PHOTO CREDIT: Getty Images

Many great athletes have also proven to be great team leaders, but there may be none greater than the best basketball player who ever lived, LeBron James.

Too often people approach their responsibility as a leader as a burden or something they only do every once in a while. In a rare hour-long interview on Tim Ferriss' podcast, King James offered a completely different perspective.

"Leadership isn't a one-day, two-days or two-month thing, leadership is consistent...Once you get into team sports and you see how you are succeeding, you understand it isn't about you. In order for you to continue to be successful, everyone has to be important and have something to do with the success."

The proof of James' leadership approach is in his results both on and off the basketball floor.
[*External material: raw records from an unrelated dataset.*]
DFT results

r2SCAN+rVV10 gives K4(Se2)(SeH)2 (space group C2/m) a valence-band separation Ev1 − Ev2 of 0.27 eV.
r2SCAN gives fluornatrocoulsellite (AlMg₃CaNa₃F₁₄) a valence-band separation Ev1 − Ev2 of 0.00 eV.
r2SCAN+rVV10 predicts that DyTbCl₃ (space group C2/m) has a valence-band separation Ev1 − Ev2 of 0.20 eV.
r2SCAN+rVV10 predicts that AcPr₂K₃Se₆ (space group C2/m) has a valence-band separation Ev1 − Ev2 of 0.00 eV.
r2SCAN predicts that Sr₃P₄O₁₃ (space group P-1) has a valence-band separation Ev1 − Ev2 of 0.01 eV.
r2SCAN+rVV10 gives C₃N₃Cl₃ (space group C2/c) a valence-band separation Ev1 − Ev2 of 0.00 eV.
r2SCAN gives Cs2BaPa2O7 (space group I4/mmm) a valence-band separation Ev1 − Ev2 of 0.10 eV.
r2SCAN+rVV10 predicts that Sr(ClO4)2·9H2O (space group Cmcm) has a valence-band separation Ev1 − Ev2 of 0.00 eV.
r2SCAN+rVV10 predicts that CaSnSe2 (space group P4/nmm) has a valence-band separation Ev1 − Ev2 of 0.07 eV.
r2SCAN+rVV10 predicts that Ga₂CaBa₂P₄ (space group C2/m) has a valence-band separation Ev1 − Ev2 of 0.08 eV.
r2SCAN gives PdAg₂K₃F₉ (space group P-3m1) a valence-band separation Ev1 − Ev2 of 0.00 eV.
r2SCAN gives PdCdTeO₆ (space group P-31c) a valence-band separation Ev1 − Ev2 of 0.00 eV.
r2SCAN gives Cu₂B₂SeS₃ (space group C2) a valence-band separation Ev1 − Ev2 of 0.22 eV.
r2SCAN+rVV10 gives HfHg₃O₂F₆ (space group R-3m) a valence-band separation Ev1 − Ev2 of 0.78 eV.
r2SCAN gives CsK2AsF6 (space group P21/c) a valence-band separation Ev1 − Ev2 of 0.00 eV.
r2SCAN+rVV10 predicts that C₁₇H₁₀ClF₄N₃ (space group P-1) has a valence-band separation Ev1 − Ev2 of 0.17 eV.
r2SCAN predicts that L-Mg₂NF has a valence-band separation Ev1 − Ev2 of 0.50 eV.
r2SCAN+rVV10 gives Cs2KBi2Cl9 (space group P321) a valence-band separation Ev1 − Ev2 of 0.73 eV.
r2SCAN gives RbBe2AlF8 (space group R-3m) a valence-band separation Ev1 − Ev2 of 0.00 eV.
r2SCAN+rVV10 gives C₁₉H₃₀I₂N₅Rh (space group P1) a valence-band separation Ev1 − Ev2 of 0.05 eV.
r2SCAN gives LiCdPaS4 (space group Imma) a valence-band separation Ev1 − Ev2 of 0.16 eV.
r2SCAN predicts that double perovskite PtMgLa₂O₆ has a valence-band separation Ev1 − Ev2 of 0.00 eV.
r2SCAN+rVV10 predicts that C₁₅H₁₄O₂ (space group P-1) has a valence-band separation Ev1 − Ev2 of 0.05 eV.
r2SCAN+rVV10 gives Th₂LiNa₃Se₆ (space group C2/m) a valence-band separation Ev1 − Ev2 of 0.00 eV.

While all of his individual achievements are great, it's the team achievements that are so impressive. Not only have his teams been in the NBA Finals nine times in his 14-year career, but he has won three NBA Championships.
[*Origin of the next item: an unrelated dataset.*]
Calculated properties

compound	case	theory	remark	stable charge with the Fermi level at the VBM of amorphous InGaZnO4 [e]	stable charge with the Fermi level at the CBM of amorphous InGaZnO4 [e]
O vacancy decorated with 2 H near the interface of amorphous SiO$_{2}$ on amorphous InGaZnO$_{4}$ (model no. 2)	0.5 angstroms inside the InGaZnO$_{4}$ (amorphous) from interface 2	TASK	one site in one model; shallow levels aren't counted; the passivant doesn't stay bonded at the defect; a nearby site is lower; a lower state of another sort isn't counted; includes a wider rearrangement of the stack	4	2
Mg substituting for Ga, with H added, near the a-Al$_{2}$O$_{3}$/a-InGaZnO$_{4}$ interface	2.3 angstroms inside the InGaZnO$_{4}$ (amorphous) from interface 1	HSE	one site in one model; shallow levels aren't counted; includes a wider rearrangement of the stack	2	0.00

Off the floor, he is just as consistent building the "I Promise School" -- a public elementary school created in partnership with the LeBron James Family Foundation to help struggling students stay in school in his hometown of Akron, OH.

The truth is, leaders like James are rare. So, the natural question becomes how do you go about being more consistent as a leader every day and raising up others to achieve more together?

Consistency is king.

Consistency is the steadfast adherence to principles, truths, or standards of behavior. It's often confused with intensity, but being consistent is far more important. Take for example brushing your teeth. What keeps your teeth healthy is not the intensity in which you brush them with, but rather the act of doing it twice a day. The same is true in leadership.
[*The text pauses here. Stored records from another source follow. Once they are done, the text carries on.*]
{"formula": "BaMn2N2", "sg": "I4/mmm", "xc": "HSE06 hybrid DFT", "calculated lowest direct bandgap [eV]": 1.34}
{"formula": "LiLa3HfTiO9", "sg": "P1", "xc": "HSE06 hybrid DFT", "calculated lowest direct bandgap [eV]": 5.25, "bandgap calculated with spin–orbit coupling (SOC) [eV]": 5.21}
{"formula": "Ga3WN5", "sg": "P21", "xc": "r2SCAN meta-GGA", "calculated lowest direct bandgap [eV]": 2.68}
{"formula": "Bi2O3", "sg": "R-3", "xc": "r2SCAN meta-GGA", "calculated lowest direct bandgap [eV]": 3.02, "expt.": "Bi2O3 (β, tetragonal, P-421c): band gap = 2.58 eV"}
{"formula": "Cd2AlSbSe2", "sg": "R3m", "xc": "HSE06 hybrid DFT", "calculated lowest direct bandgap [eV]": 1.09}
{"formula": "RhSF", "sg": "C2/m", "xc": "HSE06 hybrid DFT", "calculated lowest direct bandgap [eV]": 2.15}
{"formula": "Ga2Sn2O5", "sg": "P2_1/c", "xc": "r2SCAN meta-GGA", "calculated lowest direct bandgap [eV]": 0.77}
{"formula": "ordered Mg0.5Zn0.5O", "sg": "Pmc2_1", "xc": "HSE06 hybrid DFT", "calculated lowest direct bandgap [eV]": 3.86, "expt.": "Mg0.5Zn0.5O (alloy, P63mc): band gap = 4.5 eV (film)"}
{"formula": "CuFeO2", "sg": "Pc", "xc": "r2SCAN+U", "calculated lowest direct bandgap [eV]": 1.12}
{"formula": "K2NaScAl2V8Si14O46", "sg": "P1", "xc": "r2SCAN+U+rVV10", "calculated lowest direct bandgap [eV]": 0.86}
{"formula": "Rh2O3", "sg": "R-3c", "xc": "HSE06 hybrid DFT", "calculated lowest direct bandgap [eV]": 2.71, "expt.": "Rh2O3 (III, Pbca): band gap = 1.2 eV"}
{"formula": "kappa-Al2O3", "case": "treated as non-magnetic", "xc": "r2SCAN meta-GGA", "calculated lowest direct bandgap [eV]": 5.99, "expt.": "Al2O3 (sapphire, R-3c): band gap = 9.0 eV"}
{"formula": "Sr5As2S2", "sg": "P2_1/c", "xc": "r2SCAN+rVV10", "calculated lowest direct bandgap [eV]": 1.94}
{"formula": "NaAg2Fe5S9", "sg": "P21", "xc": "HSE06 hybrid DFT", "calculated lowest direct bandgap [eV]": 1.43}
{"formula": "BaTe2", "sg": "I4/mcm", "xc": "r2SCAN meta-GGA", "calculated lowest direct bandgap [eV]": 1.53}
{"formula": "TcO2", "sg": "P4_2/mnm", "xc": "HSE06 hybrid DFT", "calculated lowest direct bandgap [eV]": 0.98}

A steadfast adherence to principles and standards of behavior will make you a more successful leader who elevates others. If you lack consistency, you create a sense of uncertainty and doubt in others that is almost impossible to overcome.

Just think about all the things you need to be consistent with day in and day out: showing up to work on time, work ethic, being an example for your people to model, setting goals and achieving them, building strong relationships, setting and maintaining standards of behavior, coaching others, being relentless, staying diligent, remaining thoughtful, and the list goes on.

All of a sudden being consistent looks like a pretty tall order. Instead of allowing it to overwhelm you, keep one word in the forefront of your mind -- steadfast. The more you are steadfast with your leadership approach each day the better the overall outcomes will be.

It isn't just about you.

Leaders have all kinds of responsibilities but none more important than elevating others and bringing people along on the journey. On a recent episode of the Follow My Lead Podcast Fr. Mike Schmitz summarized it well: "The primary mission of a leader is to raise people up around them both professionally and personally."

The faster you understand and are action oriented around raising other people up, including them, and helping them becomes the best version they can be you will start to become a real leader.

There is no denying LeBron James greatness on the basketball court but based on his approach to leadership shows there is a lot to learn from him off the court as well.